Press Release

FOR IMMEDIATE RELEASE

North Okanagan farmers file lawsuits against BC Timber Sales, seeking to halt logging and protect water supply

Upper Chum Water Users Association and farmers file judicial review petition and civil claims in BC Supreme Court, demanding halt to planned auction of 4 cut blocks in Skimikin / Ptarmigan Hills

January 7, 2025

CHASE, BC, Secwépemc Territory – Farmers in the North Okanagan’s Turtle Valley near Chase have filed a judicial review petition and notices of civil claim in BC Supreme Court, seeking to halt the planned BC Timber Sales (BCTS) auction of 4 cut blocks in the Skimikin / Ptarmigan Hills and protect their drinking water supply.

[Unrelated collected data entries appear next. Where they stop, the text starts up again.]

DFT results

[SevenNet-l3i5 (machine-learned potential)] antifluorite lithium selenide, +1.5% biaxial strain in the (110) plane, other dimensions held: E(ε) − E(0) = 2.086 meV/atom, average in-plane stress (tensile positive) = 1.164 GPa
[LDA] orthorhombic niobium phosphide (NbP) [No. 62]: ΔHf = -1.0 eV atom⁻¹
[PET-OMat-S (machine-learned potential)] Be12Ni [I4/mmm]: bulk modulus B = 119 GPa
[mBJ] wurtzite InAs [P63mc], +1% uniaxial strain along [1-100]: calculated energy gap = 0.3 eV; vs observed: InAs (wurtzite, P63mc): band gap = 0.48 eV (nanostructure, 10 K, polarized photocurrent spectroscopy)
[PBE] TiWCo6 [P4/mmm], +2.25% biaxial strain in the (001) plane: average DOS within approximately ±0.2 eV of the Fermi level = 1.051 states/eV per atom, average in-plane stress (tensile positive) = 7.808 GPa
[PBE] rhombohedral ordered ZnSn0.5Ge0.5O3 [No. 146]: ΔHf = -1.5 eV atom⁻¹
[r2SCAN] tetragonal strontium hafnate (SrHfO3) [No. 127], -1.5% uniaxial strain along [110]: E(ε) − E(0) = 2.982 meV/atom, applied uniaxial stress (σ > 0 for tension) = -4.515 GPa
[r2SCAN] monoclinic Fe3Pt3PdNi5 [No. 6], +1.5% uniaxial strain along [100], other dimensions held: average DOS within approximately ±0.4 eV of the Fermi level = 0.651 states/eV per atom, spin polarization P close to the Fermi level = -54.24 %, highest spin magnetic moment among all atomic sites = 3.392 μ_B
[PBEsol] monoclinic Hf2Ta3O10 [No. 12], on the lattice of Hf2Zr3O10: mean nearest-neighbour (NN) spacing = 2.122 angstrom, mean Ta-site bond distance (CN = 8) = 2.181 angstrom
[PBEsol] monoclinic ordered Ta0.5Nb1.5AsN [No. 8]: ΔHf = -0.8 eV atom⁻¹
[PBEsol] rhombohedral MnTi2SnO6 [No. 146], +1% biaxial strain in the (0001) plane: volume = 12 Å³ per atom
[mBJ] hexagonal B2NP [No. 187] (remark: doubtful): directionally averaged hole effective mass (harmonic mean) = 0.160 m_e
Computed values

At the one-shot HSE06 on r2SCAN+rVV10 orbitals and geometries level, a c-HfO2 (111) slab in vacuum (Fm-3m, 5 cation layers) (at -3% biaxial strain, bare, held to its symmetry) (remark: not checked against measurements; keeps its phase only while its symmetry is held; the k-mesh can miss a band edge) shows a two-surface average ionization energy (IE) of 8.25 eV, a χ (mean of both faces) of 2.48 eV and a calculated band gap Eg (counting any surface states) of 5.77 eV.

“We are calling on the Province of BC to halt the planned timber sale,” says Ben Isitt, lawyer for the Upper Chum Creek Water Users Association and impacted farmers Christine Adderson, Scott Adderson, Hillary McNolty and John McNolty. “BC Timber Sales is recklessly proposing large-scale clearcut logging 450 metres uphill from the Adderson and McNolty farms and drinking-water sources. The Minister of Forests and the court need to step in, do the right thing, and protect these licensed water sources.”

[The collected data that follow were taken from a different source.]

First-principles data

compound, symmetry, method, result
InSb, P42/mnm, r²SCAN+rVV10, "electrons per atom (filled shells, In 5s) 1.1; band centre from the valence band top (filled shells, In 5s) -5.85 eV; electrons per atom (filled shells, In 5p) 1.8; electrons per atom (filled shells, Sb 5s) 1.5; band centre from the valence band top (filled shells, Sb 5s) -9.27 eV; electrons per atom (filled shells, Sb 5p) 3.5"
Ag2CsI2Br, "P21/m, no. 11", r²SCAN+rVV10, "electrons per atom (filled shells, Cs 5p) 6.0; band centre from the valence band top (filled shells, Cs 5p) -7.58 eV; electrons per atom (filled shells, Ag 4d) 9.9; band centre from the valence band top (filled shells, Ag 4d) -2.99 eV; electrons per atom (filled shells, I 5p) 5.5; band centre from the valence band top (filled shells, I 5p) -1.86 eV"
C14H10N2, "P21/c, no. 14", r²SCAN+rVV10, "electrons per atom (filled shells, C 2p) 2.7; band centre from the valence band top (filled shells, C 2p) -5.29 eV; electrons per atom (filled shells, H 1s) 0.6; band centre from the valence band top (filled shells, H 1s) -6.71 eV; electrons per atom (filled shells, N 2p) 3.7; band centre from the valence band top (filled shells, N 2p) -6.76 eV"
Sn3Y2La3, "P63/mcm, no. 193", r²SCAN, "electrons per atom (filled shells, Sn 5s) 1.3; band centre from the Fermi level (filled shells, Sn 5s) -7.17 eV; electrons per atom (filled shells, Sn 5p) 3.0; band centre from the Fermi level (filled shells, Sn 5p) -1.84 eV"
V2TaKO8, "Pnma, no. 62", r²SCAN, "electrons per atom (filled shells, K 3p) 6.0; band centre from the valence band top (filled shells, K 3p) -10.97 eV; electrons per atom (filled shells, Ta 5d) 2.3; band centre from the valence band top (filled shells, Ta 5d) -3.64 eV; electrons per atom (filled shells, V 3d) 2.9; band centre from the valence band top (filled shells, V 3d) -2.87 eV"
GaLi3P2, "Ibam, no. 72", r²SCAN, "electrons per atom (filled shells, Ga 4s) 1.0; band centre from the valence band top (filled shells, Ga 4s) -7.29 eV; electrons per atom (filled shells, Ga 4p) 2.0; electrons per atom (filled shells, P 3p) 4.3; band centre from the valence band top (filled shells, P 3p) -2.09 eV"
YZrGa3, Cmcm, r²SCAN, "electrons per atom (filled shells, Y 4d) 2.0; band centre from the Fermi level (filled shells, Y 4d) -2.10 eV; electrons per atom (filled shells, Zr 4d) 3.0; band centre from the Fermi level (filled shells, Zr 4d) -1.54 eV; electrons per atom (filled shells, Ga 4s) 1.0; band centre from the Fermi level (filled shells, Ga 4s) -7.02 eV"
BaMn3As3, P63/m, r²SCAN, "electrons per atom (filled shells, As 4p) 4.2; band centre from the Fermi level (filled shells, As 4p) -2.94 eV"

BCTS advertised the 4 cut blocks for sale on December 20, 2024, in BC Bid opportunity TA2461, consisting of 46 hectares of old-growth and mature Douglas fir and Western red cedar forest and 4.4 kilometres of new logging roads. The closing date for bids is January 15, 2025. The impacted water users took legal action after attempting for more than a year to persuade BCTS to complete a proper hydrologic assessment of the proposed logging. BCTS refused.

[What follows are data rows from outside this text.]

Calculated properties

Compound  Space group  Case  Method  Remark  Calculated band gap [eV]  measured
Na2Pt  Fm-3m  -  LC-ωPBE  -  4.1  -
Zn2InGa3O8  R-3m, #166  -  hybrid DFT (HSE06)  -  3.8  -
CoPdNi4  F-43m, #216  -  hybrid DFT (HSE06)  -  0.0  -
GaAlPN  P3m1  -  HISS+SOC  doubtful: so small a gap may close between the k-points  0.0  -
HfV2Rh9  P-3m1, #164  +1.6% biaxial strain in (0001), no Poisson relaxation  hybrid DFT (HSE06)  -  0.0  -
Ba4RhAsBrCl  P2/m, #10  uniaxial [010] strain of +1%  PBEsol0  -  1.9  -
Sr2TlInBr6  R3  -  vdW-DF-cx  -  3.6  -
MgCd2STe2  P3m1  -  hybrid DFT (HSE06)  -  1.6  -
SrB2SiS6  P1  -  hybrid DFT (HSE06)  -  3.8  -
MgTiCuZn  F-43m, #216  under biaxial strain of +3% in the (110) plane  DFT (r2SCAN)  -  0.0  -
KAgC2  P4/mmm, #123  -  DD-r2SCANH  -  4.5  -
ZrV2S4Se2  P-3m1, #164  under biaxial strain of -1.5% in the (0001) plane  r2SCAN+rVV10  -  0.0  -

“The Upper Chum Creek water users urged BCTS to properly study hydrologic impacts of the logging on their licensed drinking-water sources,” says Isitt. “BCTS unfortunately refused, which left the water users with no choice but to take legal action against the Province, in order to halt the auction and protect their drinking-water sources.”

The water users are taking steps for an expedited hearing of the Judicial Review petition.  Additional concerns include impacts on wildlife, heightened wildfire hazards and impacts on cultural use by Secwépemc persons.